Using the entries that follow, write out the line containing "Within rev-vdW-DF2, the", the line containing "The (110) surface of SrCaAuAl", and every line between them, exactly and nothing else.

--

Calculated properties

Within r2SCAN, the (110) surface of RuCuAl3 (I4mm) (8.8 Å film) is found to have an avg. NN distance r$_{NN}$ of 2.527 Å, a vertical distance between the film's topmost and bottommost nuclei of 6.842 Å and a shortest interatomic distance d$_{min}$ of 2.458 Å.
The (100) surface of SrCuMnGe$_2$ (#119) (8.4-Å-thick slab) was studied in r2SCAN, where its magnetic moment per atom equals 0.79 μB/atom.
ZrVRh$_6$ (#123) was studied in HSE06, where its density of electronic states g(E) within roughly 0.4 eV on either side of the Fermi level equals 0.492 states/eV per atom.
$\mathrm{V_{Zn}}^{×}$ (site 4 of 4) in HgZn$_4$S$_3$Se$_2$ (#44) (30-atom simulation cell, with respect to the elemental phases) was studied in HSE06 (remark: doubtful: it includes the strain energy of another functional's geometry), where its defect formation energy equals 4.85 eV.
The (110) surface of Sc$_5$MnCu$_4$ (#123) (9.0-Å-thick slab) was studied in HISS, where its calculated E$_{gap}$ equals 0.00 eV.
Within PET-OMAD-S (machine-learned potential), LiSrP (#62) is found to have an elastic Debye temperature θ$_D$ of 353.0 K.
La3Pt2Si4 (C2/m) was studied in PBEsol, where its formation enthalpy equals -1.06 eV per atom.
Within rev-vdW-DF2, the (11$\bar{2}$0) surface of HgZn$_3$S$_3$Se (#160) (9.8-Å-thick slab) is found to have an ionisation energy of 5.90 eV.
Within PBEsol, MnFe$_4$ (#139) is found to have a density of electronic states g(E) within roughly 0.2 eV on either side of the Fermi level of 1.039 states/eV per atom, a spin polarization near the Fermi level of 45.04 % and a highest spin magnetic moment among all atomic sites of 2.210 Bohr magnetons.
The (110) surface of SrCaAuAl (#38) (9.4-Å-thick slab) was studied in r2SCAN, where its avg. NN distance r$_{NN}$ equals 2.862 Å, its vertical distance between the film's topmost and bottommost nuclei equals 8.098 Å and its shortest interatomic distance d$_{min}$ equals 2.538 Å.
Within r2SCAN, WMo3Ru4 (P-6m2) is found to have a formation enthalpy of 0.10 eV per atom.
Within HSE06, V substituting for Bi in SrBi2O6 (P-31m) (1 in 6) is found to have a cell length a of 5.456 Å, a cell length c of 5.386 Å, a doped-site bond distance d$_{avg}$, averaged over the 6 nearest neighbours of 1.879 Å and a ΔV/V (per-atom volumes) of -3.169 %.
Within PBEsol, $\mathrm{Zn_{Au}}^{×}$ (next to 2 Ag, 3 Au and 7 Zn) in Au$_5$Ag$_2$Zn$_5$ (#12) (36-atom simulation cell, with respect to the elemental phases) is found to have a defect formation energy of 0.32 eV.
Within PBEsol, $\mathrm{H_{i}}^{×}$ in Zn$_4$HfSnO$_8$ (#10) (28-atom simulation cell, with respect to the elemental phases) is found to have a defect formation energy of 0.21 eV.
Within r2SCAN+SOC, the (010) surface of Sc4BBrCl4 (C2/m) (3.6 Å film) is found to have a calculated E$_{gap}$ of 0.43 eV.
MoRh$_4$Pt$_4$ (#139) was studied in PBEsol, where its density of electronic states g(E) within roughly 0.2 eV on either side of the Fermi level equals 0.965 states/eV per atom.
$\mathrm{Ta_{Cr}}$ in L12 CrPt$_3$ (sublattice concentration 1/8) was studied in HSE12 (remark: doubtful: the run may have ended in a false, metastable or unconverged electronic or spin state), where its density of electronic states g(E) within roughly 0.4 eV on either side of the Fermi level equals 0.552 states/eV per atom, its spin polarization near the Fermi level equals 25.75 %, its total magnetization of the cell equals 24.59 Bohr magnetons and its highest spin magnetic moment among all atomic sites equals 3.844 Bohr magnetons.
In experiments on Cd2P3I (C2/c), the band gap is 1.74 eV (powder). Within HSEsol, Cd$_2$P$_3$I (#15) is found to have a calculated E$_{gap}$ of 1.73 eV.
Within r2SCAN, MgAg3Zn3 (P63/m) is found to have a formation enthalpy of -0.08 eV per atom.
Within r2SCAN, $\mathrm{Ni_{W}}$ in D019 WIr$_3$ (#194) (sublattice concentration 1/6) is found to have a cell length a of 5.491 Å, a cell length c of 4.388 Å, a doped-site bond distance d$_{avg}$, averaged over the 12 nearest neighbours of 2.735 Å and a ΔV/V (per-atom volumes) of -0.813 %.
A thin (110)-oriented layer of ordered Zr$_{0.5}$Ti$_{0.5}$Pd (approximately 13 Å thick, indexed in the ordered unit cell, with Pt on the outermost Pd sites) was studied in v2-sregTM, where its calculated E$_{gap}$ equals 0.00 eV.
Co$_2$Cu$_3$Al$_2$ (#160) was studied in PBEsol, where its calculated E$_{gap}$ equals 0.00 eV.
Within HSE06, Te substituting for I in NaH4O2I (P-1) (1 in 6) is found to have a calculated widest DOS gap near the Fermi level E$_F$ of 2.294 eV, a calculated energy gap between occupied and unoccupied states of 1.445 eV, a total magnetization of the cell of 1 Bohr magnetons and a highest spin magnetic moment among all atomic sites of 0.440 Bohr magnetons.
$\mathrm{In_{Pt}}$ in Pt$_2$CuAl (#123) (sublattice concentration 1/16) was studied in PET-OMAD-S (machine-learned potential), where its substitutional energy equals 1.57 eV.
The (10$\bar{1}$0) surface of Nb$_2$Ru (#164) (15.6-Å-thick slab) was studied in r2SCAN, where its work function Φ equals 3.86 eV.
Within AM05, $\mathrm{V_{As}}^{×}$ (8-fold site) in Hf$_2$GeAs$_3$ (#115) (24-atom simulation cell, with respect to the elemental phases) (remark: doubtful: it includes the strain energy of another functional's geometry) is found to have a defect formation energy of 1.75 eV.
$\mathrm{V_{Mg}}^{×}$ in Mg$_2$Pd$_9$In (#123) (24-atom simulation cell, with respect to the elemental phases) was studied in PET-MAD-S 1.6 (machine-learned potential), where its defect formation energy equals 3.20 eV.
Within r2SCAN, a neutral Ga-on-Au antisite (11-fold site) in Au8Ga2Sb (P-1) (33-atom cell) is found to have a density of electronic states g(E) within roughly 0.4 eV on either side of the Fermi level of 0.302 states/eV per atom.
Within r2SCAN, $\mathrm{Te_{In}}^{×}$ (next to 6 Te) in In$_2$HgTe$_2$ (#2) (30-atom simulation cell, with respect to the elemental phases) is found to have a defect formation energy of 1.35 eV.
Fe11Si (Cmmm) was studied in PBEsol, where its cell length a equals 3.930 Å, its cell length b equals 11.81 Å, its cell length c equals 5.576 Å, its density equals 8.246 g/cm³, its avg. NN distance r$_{NN}$ equals 2.401 Å and its shortest interatomic distance d$_{min}$ equals 2.395 Å.
Within HSE06, InFeTa$_2$O$_8$ (#8) (remark: doubtful: it includes the strain energy of another functional's geometry) is found to have an E$_{mix}$ (ref. InTaO$_4$ and FeTaO$_4$, both C2/m) of 16.73 meV/atom.
Within PBEsol, the (001) surface of Mg$_5$Rh$_4$Ga$_2$ (#2) (14.9-Å-thick slab) is found to have a density of electronic states g(E) within roughly 0.2 eV on either side of the Fermi level of 0.354 states/eV per atom.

--

**Result for this task**
Within rev-vdW-DF2, the (11$\bar{2}$0) surface of HgZn$_3$S$_3$Se (#160) (9.8-Å-thick slab) is found to have an ionisation energy of 5.90 eV.
Within PBEsol, MnFe$_4$ (#139) is found to have a density of electronic states g(E) within roughly 0.2 eV on either side of the Fermi level of 1.039 states/eV per atom, a spin polarization near the Fermi level of 45.04 % and a highest spin magnetic moment among all atomic sites of 2.210 Bohr magnetons.
The (110) surface of SrCaAuAl (#38) (9.4-Å-thick slab) was studied in r2SCAN, where its avg. NN distance r$_{NN}$ equals 2.862 Å, its vertical distance between the film's topmost and bottommost nuclei equals 8.098 Å and its shortest interatomic distance d$_{min}$ equals 2.538 Å.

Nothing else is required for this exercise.